On page one of Black Orchids, by Rex Stout, Archie Goodwin says,
"I do not deny that flowers are pretty, but a million flowers are not million times prettier than one flower. Oysters are good to eat, but who wants to eat a carload?"
Most economists I know would take the above quote as a great example of diminishing marginal utility: another flower or another oyster might add to my overall sense of satisfaction, but it won't add as much as the first few did. In fact, I'll probably use it as an example myself when teaching intro microeconomics this fall at The University of Regina.
But when I'm at the campus pub (The Owl), I'll be raising the following issue with colleagues:
I'll accept the basic notion of diminishing marginal utility, and I'll agree with Archie Goodwin up to a point. But at some point, adding more and more flowers becomes stupendous.
I certainly prefer looking at a massive field of flowers to looking at 100 or 101 flowers. I would agree that an additional flower in either case wouldn't add much to my overall sense of satisfaction. But somewhere along the line, having an (or some) additional flower(s) converts the bunch of flowers to a larger field, which greatly increases my overall satisfaction.
Does this mean that at some point, as additional flowers are added, I experience a massive increase in marginal utility? or, more likely, does adding more flowers convert the product from "flowers" to "fields of flowers"?

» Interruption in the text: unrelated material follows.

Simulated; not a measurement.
{"formula": "BaCa(CO3)2", "space_group": "P2_1/m", "property": "surface energy and band edges", "of": {"face": "(1 0 0)", "termination": "3 O, with Ca at 0.30 Å beneath it as cut"}, "method": {"name": "r²SCAN on a slab, with HSE06 for the band edges that are marked so", "program": "dft", "known_error": "In our tests on ten faces, ionisation energies were on average 0.4 eV off in HSE06 and 0.8 in r²SCAN, and up to 1.1 and 1.7 too low (MgO), and seven faces' affinities 0.3 and 0.4 eV off on average, and up to 0.9 and 1.2; the surface energy is untested."}, "notes": ["The band edges are the crystal's own, and leave out the face's states in the gap.", "The cut breaks 9.4 Ca–O (2.50 Å) and 4.7 Ba–O (2.74 Å) bonds per nm², for the two new faces together.", "The slab is bare and stoichiometric. A learned potential (PET-OMat) chose its cut and starting positions, from which r²SCAN relaxed it, with its middle held. A reconstruction may have been missed.", "The remaining notes are on the crystal's structure and ground state.", "The gap in r²SCAN is typically 20 to 30% too narrow, by our tests."], "caution": "Some of these results are doubtful; see the notes after them.", "values": {"surface_energy_J_per_m2": 0.46, "ionisation_energy_eV": 5.96, "electron_affinity_eV": 0.56, "ionisation_energy_hse06_eV": 6.85, "electron_affinity_hse06_eV": 0.13, "gap_at_face_eV": 4.95, "filled_surface_states_above_valence_top_eV": 0.24, "empty_surface_states_below_conduction_bottom_eV": 0.21, "tensile_surface_stress_averaged_over_directions_N_per_m": 0.5, "outer_atoms_move_out_from_slab_middle_A": {"O": {"least": -0.1, "greatest": 0.06}}}, "structure": {"cell": {"a": 6.541, "b": 5.249, "c": 8.094, "beta": 106.21}, "sites": [["Ba", "2e", 0.2102, 0.25, 0.3518], ["Ca", "2e", 0.3038, 0.25, 0.8767], ["C", "2e", 0.7478, 0.25, 0.399], ["C", "2e", 0.7531, 0.25, 0.8854], ["O", "2e", 0.64, 0.25, 0.5085], ["O", "2e", 0.9374, 0.25, 0.8638], ["O", "4f", 0.1923, 0.5382, 0.6538], ["O", "4f", 0.3475, 0.5394, 0.1064]], "relaxed_in": "r²SCAN", "starting_structure": "a measured one from the Crystallography Open Database", "slab": {"atoms": 60, "thickness_A": 18.8, "surface_cell": {"a": 5.25, "b": 8.09, "gamma": 90.0}}}, "ground_state": {"method": "r²SCAN", "program": "dft", "energy_above_hull_meV_per_atom": 0, "magnetic_order": "none"}, "notes_on_the_results": {"notes": ["The lowest of the face's empty states lies only 0.77 eV under the vacuum level, and so may reach well outside the face.", "Another cut of this face gives 0.43 J/m²."]}, "run_times": {"this_property": ["The learned potential PET-OMat, first guess at the structure, which DFT may not use (20 atoms): 13 s on 4 vCPUs (AMD EPYC).", "The learned potential PET-OMat, screening and relaxations of candidate slabs, 4 runs (at most 128 atoms): from 2.5 min (1 face) to 27 min (13 faces) on 16 vCPUs (AMD EPYC), summing to 37 min.", "r²SCAN relaxation in a fixed cell, 8 runs (cell with vacuum): from 23 s (40 atoms, 8 k-points, 6 steps) to 47 s (60 atoms, 12 k-points, 8 steps) on 16 vCPUs (AMD EPYC), summing to 4.4 min.", "r²SCAN single point, 8 runs (cell with vacuum): from 11 s (40 atoms, 12 k-points) to 31 s (60 atoms, 16 k-points) on 16 vCPUs (AMD EPYC), summing to 2.5 min.", "r²SCAN single point, 7 runs: from 16 s (20 atoms, 60 k-points) to 31 s (40 atoms, 6 k-points, cell with vacuum) on 4 vCPUs (AMD EPYC), summing to 2.8 min.", "r²SCAN single point with band energies, 4 runs (60 atoms, bands at 22 k-points, cell with vacuum): from 47 s to 59 s (both of those: 12 k-points) on 16 vCPUs (AMD EPYC), summing to 3.6 min.", "r²SCAN single point with band energies, 2 runs (20 atoms, 24 k-points, bands at 1 k-point): 10 s each on 4 vCPUs (AMD EPYC).", "HSE06 single point with band energies (20 atoms, 24 k-points, bands at 2 k-points): 29 s on 16 vCPUs (Intel Xeon).", "HSE06 single point, 4 runs (40 atoms, 6 k-points, cell with vacuum): 2.6 to 7.7 min each on 16 vCPUs (AMD EPYC), summing to 21 min.", "Together these used 19 vCPU-hours.", "These runs were for 4 cuts of its faces together."]}}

This last possibility is perhaps better seen when you consider collecting things, say quarters from each of the US states. If I have twenty of these, then finding the 21st would add some to my total satisfaction. But if I have 49 and find the 50th, then I would have the complete set, which would likely add greatly to my overall satisfaction.
To put it differently, I wouldn't pay anything at all to look at one flower, but I would likely, at times, be willing to pay something to look at a field of a million flowers, and in that sense, I might even take issue with Archie Goodwin.
So while we often teach diminishing marginal utility as a law, there are times when getting one more X converts the bunch of Xs into a set, thus increasing overall satisfaction considerably. But I'm not sure that necessarily violates the "law" of diminishing marginal utility.